Thanks to everyone who responded on this thread, and especially to 
Aredridel--the examples here helped me understand at least two varieties of 
parsers considerably better than I did.

There is a folloup for Aredridel below.

I think I'm heading in the direction of writing something that might be called 
a parser (or might not be).  My basic aim is to minimize the number of passes 
through the document.  (Simple RE substitution requires a pass through the 
document for each RE (IIUC).)  I think I can do it with one or two passes, 
with a rather elaborate case type statement (or many ifs) on examination of 
each "token" (word).

I've written some other questions to the list.  I'm going through TWiki and 
trying to develop a list of all the TWiki markup--there is a lot I don't use 
(so far) and I may initially deal only with the more common stuff.  

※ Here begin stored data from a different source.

DFT results

We ran HSE06@PBE on a two-dimensional structure of indium gallium sulfide (InGaS2) (R3m) (1-layer slab) and found that its computed smallest direct gap is 2.961 eV. We ran r2SCAN+D3(BJ) on Hf2SSe3 (Pm) and found that its lattice constant a is 6.140 Å, its lattice constant b is 3.712 Å and its lattice constant c is 6.428 Å. We ran PBE0@PBE on the (010) surface of AgAlSSe (Cc) (12.5 Å film) and found that its computed smallest direct gap is 3.522 eV. When the (10-10) surface plane of wurtzite CdSe (P63mc) (t_film = 7.6 Å) is calculated with DFT-PBE, the electron affinity is 4.38 eV. As measured, CdSe (P63mc) has an electron affinity of 4.87 eV (photoemission ionisation energy minus band gap). We ran DFT-PBEsol on magnesium titanium oxide (MgTiO3) (R32) and found that its volume is 10.2 Å³/atom. When MgTiO3 (R-3) is measured, the volume is 10.25 Å³/atom (diffraction). When the (010) surface plane of intermetallic TiAl2 (Cmmm) (t_film = 6.0 Å) is calculated with DFT-PBEsol, the mean distance to the nearest neighbour is 2.719 Å, the distance between the film's outermost nuclei is 4.185 Å and the shortest distance between two atoms is 2.674 Å. We ran DFT-PBE on the neutral Co vacancy in intermetallic Co2NiAl3 (P-3m1) (36-atom host supercell) and found that its mean outward shift of the defect site's first shell of neighbours is -0.056 Å and its largest shift of a host atom is 0.085 Å. When tantalum titanium vanadium silicide (TaTiV2Si8) (C222) is calculated with PET-OMat-S (machine-learned potential), the volume is 13.7 Å³/atom.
Calculated properties

Calculations on Br3 Li6 N1 (No. 87) with GW (G0W0 from HSE06) yield a calculated band gap of 4.6 eV.
Calculations on Ba2 Bi1 La1 O6 (No. 14) with GGA-PBE yield a ΔE_f of -2.4 eV/atom.
Calculations on ordered Ni3Ga0.5Al0.5 (No. 123) with r²SCAN yield a volume of 11 Å³ per atom.
Calculations on Co2 Li1 O3 (No. 164) with r2SCAN+U+rVV10 yield a crystallographic density D_x of 5.32 g/cm^3, a decomposition energy ΔE_d (compound minus competing phases) of 127 meV/atom and a N(E_F) of 0.25 per eV per atom.
Calculations on RuBeGe (Pnma) with r²SCAN yield a magnetic moment of 0.0 μ_B/atom.
With GGA-PBE, we obtain for Cs1 K1 O3 Sn2 (No. 166) a crystallographic density D_x of 4.35 g/cm^3 and an atomization energy per atom of 3.87 eV/atom.
With r2SCAN+U fit to orders, we obtain for Mn2TeO6 (P21212) (transition: Curie) a Curie-Weiss temperature from energy mapping of 318 K, a magnon bandwidth from energy mapping of 94 meV and a spin-wave stiffness D from energy mapping of 106 meV Å².
Experiment gives CuGaO2 (R-3m) a band gap of 2.55 eV (powder, optical absorption). Calculations on delafossite copper gallium oxide with HSE06 yield a calculated band gap of 2.4 eV.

Simulation summary

CdAlBS4 in I-4 was studied in r2SCAN+rVV10, where its K_0 equals 63 GPa.

Hf3TaN2 in Cmcm was studied in r2SCAN, where its formation energy from the elements equals -1.24 eV/atom.

Within r2SCAN, intermetallic Li2CuAl in F-43m, #216 is found to have a shear modulus of elasticity of 36.9 GPa and an elastic modulus of 91.3 GPa.

The (-111) facet of N2H8ThW6S20Br14 in P-1, #2 was studied in band alignment (HSE06, as a correction to r2SCAN+rVV10) (remark: about 0.7 eV less on a face of like energy), where its height of the HSE06 conduction band edge above the water reduction level at pH 7 equals 1.16 eV.

HfGa2Al in P-3m1 was studied in r2SCAN, where its magnetic moment per atom equals 0.00 Bohr magnetons per atom.

Fe4SnSb (iron tin antimonide) in P-62m, #189 was studied in r2SCAN, where its magnetic moment per atom equals 1.73 Bohr magnetons per atom.

Be2GeSiAs4 in P222_1, #17 was studied in r2SCAN+rVV10, where its crystallographic density D_x equals 4.53 g/cm^3, its signed distance to the hull of all other phases (positive above) equals 1 meV/atom and its E_coh equals 3.88 eV/atom.

intermetallic V5Mn4Fe2 in P4/mmm, #123 was studied in r2SCAN, where its shear modulus of elasticity equals 94 GPa and its elastic modulus equals 218 GPa.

(In the back of my mind I am still reserving some last resort options--I can 
always install an instance of TWiki locally, and "rig" a way to feed markup 
to it and recover the HTML.)


On Tuesday 01 March 2005 01:57 am, Aredridel wrote:
> The funky cases come in things not easily tokenized: lists,
> particularly, are a pain. My current parser does ugly things like
> guess whether something is list-like, hands the whole blob to a
> listifier routine, which then throws out any plaintext bits for
> rendering. Ugly, but works.

How are your lists marked up?  (Or are you trying to recognize them without a 
specific markup, more of a natural language type thing?)

thanks again to all,
Randy Kramer